Tuesday, June 10, 2008

Update 6 (Final Update): A Great Success in "Quake Lake" Draining! Congratulations to Chinese Engineers! (唐家山堰塞湖排水获巨大成功! 热烈祝贺中国工程师们!)

A deep channel has cut through the landslide dam by the "natural" current. See photo to the left for the initially cut through channel around 9:00 a.m., June 10, Beijing time, with lake water surface elevation of about 742 m and discharge rate of about 1,200 cubic meters per second. Channel inlet bottom elevation was cut down from 740 m to about 720 m (about 20 meters lower) and channel was cut wider from about 10 m to about 150 m. The lake water level was brought down from its highest at 742.96 m (8:00 p.m., June 9, Beijing time) to the present reading of 719.48 m (8:00 p.m., June 10, Beijing time). As a result, over 100 million cubic meters of the lake water was drained out of the lake. The population at risk of future downstream flooding has been reduced from 1.3 million (upon catastrophic collapse of the landslide dam) to 50,000.

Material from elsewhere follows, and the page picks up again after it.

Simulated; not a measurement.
{"formula": "Cr4Co8Al3Ge", "space_group": "R-3m", "property": "orbital make-up of the electronic states", "method": {"name": "r²SCAN, with Löwdin's projections of the states", "program": "our DFT code", "known_error": "In our tests on 61 crystals, our DFT code and VASP agreed within 0.05 eV on a centre and 1 point on a share nine times in ten, but another choice of orbitals often changes a share by 10 to 60% of itself, and typically moves a centre by 0.1 eV, or by 0.3 for an early metal's d and 0.7 for a metal's p."}, "notes": ["Our DFT code projects the states on free atoms' orbitals, made orthogonal by Löwdin's method, and our own script averages over energy, so counts and shares are approximate.", "A shell's centre is the mean energy of the middle 80% of its filled states, over all its element's atoms, and its marks are the means around their 10% and 90% points. Its count includes its share of the bonds, so a formally empty shell has one too.", "Energies are from the Fermi level, and states are counted down to −12 eV, or −17 for Cr 3d, Al 3p, Ge 4s and Ge 4p. A shell may have gaps between its marks, so its centre is a mean and needn't be a level. Weight in a distant band can pull a mark far out, and the centre too.", "Densities of states are of both spins, and are converged to about 5%, except beside narrow peaks and in dips. Those at the Fermi level are averaged over about 0.1 eV, so beside a steep edge they take in its tail.", "The rest of the states lies in shells that aren't named, such as most elements' outer s, or in no orbital, as between the atoms. Most metals' empty p shells aren't projected on, so their neighbours' counts and shares take in part of that weight.", "The remaining notes are on the crystal's structure and ground state.", "r²SCAN puts the magnetic metals Cr, Fe and Co too low in energy beside many of their compounds, so one that has been made can seem unstable, most of all where that element is among its competing phases.", "r²SCAN can give a metal moments that are too large, or that the real one lacks, and can choose the wrong order."], "caution": "The crystal's structure or ground state is in some doubt; see the notes after the results.", "structure": {"cell": {"a": 4.009, "c": 39.293}, "sites": [["Cr", "6c", 0, 0, 0.1243], ["Cr", "6c", 0, 0, 0.375], ["Co", "6c", 0, 0, 0.0623], ["Co", "6c", 0, 0, 0.1872], ["Co", "6c", 0, 0, 0.3126], ["Co", "6c", 0, 0, 0.4378], ["Al", "3a", 0, 0, 0], ["Al", "6c", 0, 0, 0.2501], ["Ge", "3b", 0, 0, 0.5]], "relaxed_in": "r²SCAN", "starting_structure": "a calculated one, made by putting other elements into a structure from the Materials Project or the Crystallography Open Database and relaxing it with the learned potential PET-OMat"}, "values": {"filled_shells": {"Cr 3d": {"electrons_per_atom": 5.2, "centre_eV": -1.96, "lower_mark_eV": -4.6, "upper_mark_eV": -0.3}, "Co 3d": {"electrons_per_atom": 7.9, "centre_eV": -1.94, "lower_mark_eV": -3.8, "upper_mark_eV": -0.7}, "Al 3p": {"electrons_per_atom": 2.5, "centre_eV": -3.57, "lower_mark_eV": -6.3, "upper_mark_eV": -1.1}, "Ge 4s": {"electrons_per_atom": 1.4, "centre_eV": -9.95, "lower_mark_eV": -11.3, "upper_mark_eV": -4.5}, "Ge 4p": {"electrons_per_atom": 3.2, "centre_eV": -4.52, "lower_mark_eV": -6.5, "upper_mark_eV": -1.6}}, "states_at_the_fermi_level_per_eV_per_atom": 0.46, "mean_states_per_eV_per_atom_in_ranges_from_the_fermi_level": {"−1.5 to 0 eV": 1.47, "−0.3 to 0 eV": 0.66, "0 to 0.3 eV": 0.54, "0 to 1.5 eV": 0.37}, "shares_at_the_fermi_level_percent": {"Cr 3d": 57, "Co 3d": 33, "Al 3p": 4, "Ge 4p": 2, "the rest": 4}, "states_at_the_fermi_level_per_eV_per_atom_of_its_element": {"Cr 3d": 1.05, "Co 3d": 0.31, "Al 3p": 0.1, "Ge 4s": 0.027, "Ge 4p": 0.12}}, "ground_state": {"method": "r²SCAN", "program": "our DFT code", "energy_above_hull_meV_per_atom": 50, "magnetic_order": "ferromagnetic", "kind_of_order_is_decided_in_this_method": false}, "notes_on_the_results": {"notes": ["Within 1.5 eV of the Fermi level the density of states, per eV and atom and averaged over about 0.1 eV, is highest (1.99) at −1.35 eV. Within 1.5 eV of the Fermi level it is lowest (0.25) at +0.55 eV.", "The remaining notes are on the crystal's structure and ground state.", "The magnetic order is undecided, since the lowest states are too close to rank with confidence."]}, "run_times": {"this_property": ["Our DFT code, r²SCAN single point with density of states (16 atoms, 10×10×10 k-mesh, 19×19×19 k-mesh for the density of states, spin-polarised): 6.2 min on 16 vCPUs (Intel Xeon)."]}}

Although the peak discharge rate was very high at 6,420 cubic meters per second during the course of channel cutting and lake water draining (and was rapidly increased to this peak value from 500 cub. m/s within three and half hours, from 7.56 a.m. to 11:30 a.m. on June 10), the downstream area flooded by this release of water was far less than the planned 1/3 dam collapse inundation zone. Note over 200,000 people were already evacuated about 10 days ago, in preparation for the possible 1/3 dam collapse scenario. Therefore, I would define this initial draining of the "quake lake" water as a great success! The engineers' original drainage scheme including the sluice channel design worked.

Congratulations to the Chinese engineers for their great success!

P.S.: I am also glad that my projection of the unnecessary second, deeper drainage channel to "force" an additional outflow was correct (see my Update 5 posted on June 8). Construction of the second channel was stopped at 6:00 p.m., June 9 as the lake outflow through the first already-constructed channel increased to 81 cubic meters per second (cms) and was approaching the lake inflow rate of 115 cms.